So were most of the world greatest universities - harvard, yale, oxford, etc.

Modern universities as we know it ( secular, research based, etc ) started with the humboldtian model in the 1800s.

https://en.wikipedia.org/wiki/Humboldtian_model_of_higher_ed...

Neither Bologna, nor nalanda, are universities as currently defined.



So by your definition, Harvard, Yale, Princeton, Coumbia, U Penn, Brown, Dartmouth, Oxford, Paris, Liepzig, Bordeau, Glascow, Istanbul, Granada, Strassburg, Moscow, Berlin Technical, Freiberg Technical, Cambridge, practically every major Italian university, and hundreds of others aren't universities?

Just because Harvard had a religious school didn't mean it was as religious school.

Since 1088, when Bologna coined the term to describe its new institution, a university has been (1) an institution of higher education which (2) offers multiple official, publicly recognized diplomas in secular subjects among others.

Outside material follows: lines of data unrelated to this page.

# Inelastic neutron scattering: Mn2Si3S9O, polymorph S473

The nominal charges in Mn2Si3S9O are Mn +4, Si +4, S -2 and O -2.

The phonons here are calculated in the learned interatomic potential that was used for the structure search.

A neutron that creates a phonon loses that phonon's energy, so the scattering at each momentum transfer Q maps the spectrum. For one mode of angular frequency ω and eigenvector e, the strength is |Σ b·exp(−Q·U·Q/2)·(Q·e)/√m|²·(n + 1)·ħ/(2ω). Σ runs over the primitive cell's N atoms, b is the natural element's coherent scattering length in pymatgen's table, U the atom's mean square displacement, m its mass and n the mode's occupation. The dynamical matrix is taken at Q with the atoms' positions in its phases, so e already holds the phase factor through which the atoms interfere. S(Q, E) is the sum of the strengths in an energy bin, averaged over the directions of Q, and divided by N and by the bin's width. Modes under 0.1 THz are left out.

## Polymorph S473

The phonons are the learned potential's, from a supercell of 1590 atoms. In each of 40 shells of Q, 0.25 1/Å thick, 100 vectors were drawn at random. The table gives S(Q, E) in thousandths of fm² per meV and atom, averaged over ranges of Q in 1/Å. Empty rows are skipped. Below the optical modes the scattering comes from few of the vectors, and is the least sure. Warming fills the low modes, but its thermal factor also weakens every one-phonon line, so the warm spectrum can lie under the cold one at high energies.

| Energy (meV) | 20 K, Q 0 to 2 | 20 K, Q 2 to 4 | 20 K, Q 4 to 6 | 20 K, Q 6 to 8 | 20 K, Q 8 to 10 | 300 K, Q 2 to 10 |
| --- | --- | --- | --- | --- | --- | --- |
| 0.0 to 2.6 | 0.4 | 7.6 | 14.0 | 17.7 | 19.8 | 87.2 |
| 2.6 to 5.2 | 1.1 | 9.3 | 22.1 | 44.0 | 57.2 | 112.2 |
| 5.2 to 7.8 | 1.4 | 9.2 | 23.8 | 43.2 | 65.6 | 82.4 |
| 7.8 to 10.4 | 1.6 | 10.3 | 28.0 | 56.3 | 79.9 | 75.3 |
| 10.4 to 13.0 | 2.3 | 13.8 | 38.8 | 67.9 | 99.4 | 79.1 |
| 13.0 to 15.6 | 1.8 | 10.9 | 30.8 | 55.0 | 81.6 | 55.2 |
| 15.6 to 18.2 | 1.7 | 10.7 | 27.8 | 53.6 | 75.2 | 46.9 |
| 18.2 to 20.8 | 1.0 | 6.3 | 15.8 | 30.8 | 44.5 | 25.4 |
| 20.8 to 23.4 | 0.5 | 4.1 | 10.6 | 20.1 | 31.0 | 15.8 |
| 23.4 to 26.0 | 0.7 | 4.6 | 12.9 | 23.4 | 36.5 | 17.5 |
| 26.0 to 28.6 | 0.4 | 3.7 | 9.4 | 17.1 | 24.2 | 11.9 |
| 28.6 to 31.2 | 0.6 | 6.4 | 16.1 | 28.5 | 46.2 | 19.2 |
| 31.2 to 33.8 | 0.5 | 6.2 | 14.0 | 24.7 | 36.4 | 15.3 |
| 33.8 to 36.4 | 0.1 | 2.3 | 6.0 | 10.0 | 14.8 | 6.0 |
| 36.4 to 39.0 | 0.5 | 5.0 | 12.5 | 22.3 | 35.4 | 12.6 |
| 39.0 to 41.6 | 0.2 | 2.4 | 6.0 | 9.2 | 14.4 | 5.4 |
| 41.6 to 44.2 | 0.3 | 2.4 | 5.7 | 10.5 | 15.6 | 5.5 |
| 44.2 to 46.8 | 0.3 | 2.3 | 5.2 | 8.8 | 14.1 | 4.9 |
| 46.8 to 49.4 | 0.2 | 1.0 | 2.6 | 4.8 | 7.7 | 2.4 |
| 49.4 to 52.0 | 0.1 | 1.0 | 2.2 | 4.1 | 5.9 | 2.0 |
| 52.0 to 54.5 | 0.2 | 0.8 | 2.9 | 4.2 | 7.2 | 2.5 |
| 54.5 to 57.1 | 0.1 | 0.5 | 1.5 | 2.1 | 4.0 | 1.5 |
| 57.1 to 59.7 | 0.1 | 0.6 | 1.6 | 2.6 | 3.7 | 1.5 |
| 59.7 to 62.3 | 0.2 | 1.0 | 2.9 | 4.9 | 7.7 | 2.8 |
| 62.3 to 64.9 | 0.4 | 1.3 | 4.4 | 7.4 | 11.9 | 4.1 |
| 64.9 to 67.5 | 0.4 | 1.3 | 4.6 | 7.0 | 12.4 | 4.0 |
| 67.5 to 70.1 | 0.3 | 1.6 | 4.7 | 7.6 | 11.9 | 4.2 |
| 70.1 to 72.7 | 0.2 | 1.2 | 3.7 | 5.5 | 8.1 | 2.9 |
| 72.7 to 75.3 | 0.1 | 0.5 | 1.4 | 2.3 | 3.4 | 1.2 |
| 75.3 to 77.9 | 0.0 | 0.2 | 0.6 | 1.3 | 1.4 | 0.5 |
| 77.9 to 80.5 | 0.0 | 0.2 | 0.4 | 0.8 | 1.0 | 0.4 |
| 80.5 to 83.1 | 0.0 | 0.2 | 0.4 | 0.5 | 1.3 | 0.4 |
| 83.1 to 85.7 | 0.2 | 0.8 | 2.0 | 4.1 | 4.9 | 1.8 |
| 85.7 to 88.3 | 0.1 | 0.5 | 1.1 | 2.1 | 2.7 | 1.0 |
| 129.9 to 132.5 | 0.2 | 1.1 | 2.4 | 4.3 | 6.3 | 2.0 |
| 132.5 to 135.1 | 0.1 | 0.7 | 1.3 | 3.3 | 2.9 | 1.2 |
| 135.1 to 137.7 | 0.1 | 0.6 | 1.1 | 2.4 | 2.5 | 1.0 |
| 137.7 to 140.3 | 0.0 | 0.2 | 0.2 | 0.8 | 0.9 | 0.3 |

The coherent one-phonon scattering by a powder of S473 at 20 K (left, on a logarithmic scale), and its mean over Q from 2 to 10 1/Å at two temperatures (right). The speckle comes from sampling 100 vectors in each shell of Q.

These are the peaks of the mean spectrum at 20 K. A peak is a bin, 1.30 meV wide, that stands over three combined standard errors above the dip between it and any higher one. The search starts after the first bin that lies wholly above 0.1 THz, and at most the ten highest are listed.

| Energy (meV) | THz | S (fm² per meV and atom) | Standard error of S over ten batches of directions |
| --- | --- | --- | --- |
| 11.0 | 2.67 | 0.0687 | ±0.0015 |
| 25.3 | 6.12 | 0.0214 | ±0.0006 |
| 29.2 | 7.07 | 0.0294 | ±0.0005 |
| 33.1 | 8.01 | 0.0252 | ±0.0006 |
| 38.3 | 9.26 | 0.0200 | ±0.0005 |
| 43.5 | 10.52 | 0.0109 | ±0.0003 |
| 48.7 | 11.78 | 0.0063 | ±0.0003 |
| 64.3 | 15.55 | 0.0078 | ±0.0003 |
| 66.9 | 16.17 | 0.0104 | ±0.0003 |
| 131.8 | 31.88 | 0.0047 | ±0.0002 |

## Limits

The bars cover the sampling alone. Incoherent scattering, absorption, scattering by several phonons and the modes' widths are left out, as is which Q and E an instrument can reach. No separate long-range electric term is added to the phonons, so the splitting of longitudinal from transverse optical modes is missing at Γ and rough near it. The potential has no spins, and magnetic scattering is left out.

You can redefine it as you like but I think about 250 schools would have words with you.


> So by your definition, Harvard, Yale, Princeton, Coumbia, U Penn, Brown, Dartmouth, Oxford, Paris, Liepzig, Bordeau, Glascow, Istanbul, Granada, Strassburg, Moscow, Berlin Technical, Freiberg Technical, Cambridge, practically every major Italian university, and hundreds of others aren't universities?

They weren't initially. They tranformed into modern universities in the 1800s.

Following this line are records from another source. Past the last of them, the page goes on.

# Growing a film: the amorphous limit and substrates: Ta3Al5Te12N2, polymorph S1

The nominal charges in Ta3Al5Te12N2 are Ta +5, Al +3, Te -2 and N -3.

Five copies of S1, of 132 atoms each, were melted in the learned potential at 3200 K, which is superheated and no melting point, and held there for 8 ps. Each liquid was relaxed as it stood, and also cooled from 2400 to 640 K at 55 K/ps and then relaxed.

To melt it, the crystal was expanded and heated in steps. The slowest element's mean square displacement in each step, as the median of the five, and then in each held liquid over its second half:
```
1200 K  0.22 Å²
1600 K  0.47 Å²
2000 K  1.56 Å²
2500 K  3.54 Å²
3200 K  8.20 Å²
in the liquids: 14.0 14.3 25.4 9.9 15.5 Å²
```

Energies in meV/atom at 0 K. Strongest Bragg peak (S1 has 0.46; above 0.5 not counted as a glass, a test that a recrystallised sample would pass here). Share of the nominal anions bonded to another one.
```
melt  quench   E - E(S1)  V/V(S1)  Bragg peak  paired anions
   1  at once     +229.8     1.04        0.14           0.63
   2  at once     +214.3     1.02        0.18           0.63
   3  at once     +257.3     1.09        0.17           0.52
   4  at once     +227.7     1.02        0.14           0.61
   5  at once     +220.1     1.01        0.15           0.67
   1  cooled      +128.4     1.11        0.16           0.49
   2  cooled      +135.8     1.12        0.23           0.56
   3  cooled      +146.7     1.06        0.11           0.48
   4  cooled      +140.8     1.05        0.11           0.51
   5  cooled      +126.2     1.04        0.12           0.44
at once: 5 glasses, lowest +214.3, mean +229.8, standard deviation 16.5
cooled: 5 glasses, lowest +126.2, mean +135.6, standard deviation 8.5
```

The samples are small and were cooled in picoseconds, so a real amorphous film would lie lower, and the limit is an upper bound. The standard deviation is between melts, and leaves out the error of the potential. Only lattices were compared, with nothing calculated of the interface or of reactions at it. Matches in large cells often arise by chance. The glasses have more bonds between anions than the crystal, so they aren't quite the same compound in another arrangement.

The pair distribution of all atoms in S1 and in the cooled glasses, broadened by 0.05 Å.

Each close polymorph's matches follow. Planes are indexed in the conventional cell on the first line, and a positive strain stretches the film.

```
S1: P1, a b c 7.886 10.677 15.805, angles 97.1 93.9 94.2, from DFT
substrate  face        film plane  cells, film:substrate  area (Å²)  film's strains (%)
MgO        (1 1 1)     (0 0 1)                      1:11       83.5  +0.81 -1.37
substrates that match: 1 of 29
```

```
S16: P1, a b c 7.868 11.178 15.306, angles 95.3 95.9 90.3, from DFT
substrate  face        film plane  cells, film:substrate  area (Å²)  film's strains (%)
KTaO3      (1 1 0)     (0 0 1)                       1:4       89.7  +1.36 +0.61
SrTiO3     (1 1 0)     (0 0 1)                       1:4       85.9  -0.80 -1.53
CaF2       (0 0 1)     (0 0 1)                       1:6       87.9  +2.73 -2.73
GaP        (1 1 0)     (0 0 1)                       1:4       83.7  -2.10 -2.82
Si         (1 1 0)     (0 0 1)                       1:4       83.5  -2.19 -2.90
GaAs       (1 1 0)     (0 0 1)                       1:4       90.3  +1.68 +0.94
substrates that match: 9 of 29, the first 6 shown
```

```
S13: P1, a b c 7.901 11.345 15.035, angles 85.2 82.4 89.8, from DFT
substrate  face        film plane  cells, film:substrate  area (Å²)  film's strains (%)
KTaO3      (1 1 0)     (0 0 1)                       1:4       89.7  +0.82 -0.75
GaP        (0 0 1)     (0 0 1)                       1:6       88.8  +1.71 -2.65
Si         (0 0 1)     (0 0 1)                       1:6       88.6  +1.62 -2.73
SrTiO3     (1 1 0)     (0 0 1)                       1:4       85.9  -1.33 -2.87
GaAs       (1 1 0)     (0 0 1)                       1:4       90.3  +1.15 -0.43
CdTe       (1 1 0)     (0 0 1)                       1:3       90.3  +1.15 -0.43
substrates that match: 8 of 29, the first 6 shown
```

```
S3: P1, a b c 7.880 10.703 15.836, angles 97.3 93.6 94.7, from DFT
substrate  face        film plane  cells, film:substrate  area (Å²)  film's strains (%)
MgO        (1 1 1)     (0 0 1)                      1:11       83.5  +1.17 -1.82
substrates that match: 1 of 29
```

```
S5: P1, a b c 7.842 10.873 15.596, angles 97.1 92.1 94.1, from DFT
substrate  face        film plane  cells, film:substrate  area (Å²)  film's strains (%)
MgO        (1 1 1)     (0 0 1)                      1:11       83.5  +0.38 -2.21
substrates that match: 1 of 29
```

```
S9: P1, a b c 7.834 10.774 16.627, angles 79.0 81.1 84.7, from DFT
substrate  face        film plane  cells, film:substrate  area (Å²)  film's strains (%)
MgO        (1 1 1)     (0 0 1)                      1:11       83.5  +1.70 -2.33
substrates that match: 1 of 29
```

```
S11: P1, a b c 7.866 11.160 16.408, angles 78.5 85.4 73.0, from DFT
substrates that match: 0 of 29
```

```
S24: P1, a b c 7.849 10.733 16.532, angles 79.7 80.8 85.0, from DFT
substrate  face        film plane  cells, film:substrate  area (Å²)  film's strains (%)
MgO        (1 1 1)     (0 0 1)                      1:11       83.5  +1.53 -2.01
substrates that match: 1 of 29
```

```
S7: P1, a b c 7.859 10.503 16.468, angles 81.0 82.2 87.2, from DFT
substrate  face        film plane  cells, film:substrate  area (Å²)  film's strains (%)
MgO        (1 1 1)     (0 0 1)                      1:11       83.5  +1.63 -0.36
Au         (1 1 1)     (0 0 1)                      1:11       80.2  -0.40 -2.35
substrates that match: 2 of 29
```

```
S8: P1, a b c 7.854 10.490 16.483, angles 98.9 95.8 92.6, from DFT
substrate  face        film plane  cells, film:substrate  area (Å²)  film's strains (%)
MgO        (1 1 1)     (0 0 1)                      1:11       83.5  +1.80 -0.35
Au         (1 1 1)     (0 0 1)                      1:11       80.2  -0.23 -2.34
substrates that match: 2 of 29
```

```
S10: P1, a b c 7.881 11.025 15.786, angles 81.9 87.4 75.5, from DFT
substrates that match: 0 of 29
```

```
S6: P1, a b c 7.767 10.146 16.850, angles 81.5 83.9 90.0, from DFT
substrates that match: 0 of 29
```

Those substrates' conventional cells, in Å, as relaxed in r²SCAN+rVV10:
```
MgO      Fm-3m     4.187 4.187 4.187
KTaO3    Pm-3m     3.982 3.982 3.982
SrTiO3   Pm-3m     3.897 3.897 3.897
CaF2     Fm-3m     5.413 5.413 5.413
GaP      F-43m     5.439 5.439 5.439
Si       Fd-3m     5.434 5.434 5.434
GaAs     F-43m     5.649 5.649 5.649
CdTe     F-43m     6.523 6.523 6.523
Au       Fm-3m     4.103 4.103 4.103
```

'A 1643 publication defined the university's purpose: "to advance learning and perpetuate it to posterity, dreading to leave an illiterate ministry to the churches when our present ministers shall lie in the dust.'

https://en.wikipedia.org/wiki/Harvard_University

Do you think that's what harvard is about today?

> (1) an institution of higher education which (2) offers multiple official, publicly recognized diplomas in secular subjects among others.

A degree mill doesn't a univeristy make. Universities today have to be accredited. Who accredited Bologna? Nothing.

1088 Bologna is not anything anyone around the world considers a university. When people around the world found universities, nobody looks at 1088 Bologna. All modern universities are secular/research based institutions following the humboldtian model.

When harvard decided to transform from a religious institution to a modern university, they didn't look to bologna.


Wait, to be a university you now have to have accreditation? That's part of your definition?

> A 1643 publication defined the university's purpose

In 1643. Harvard had changed quite a lot well before 1810.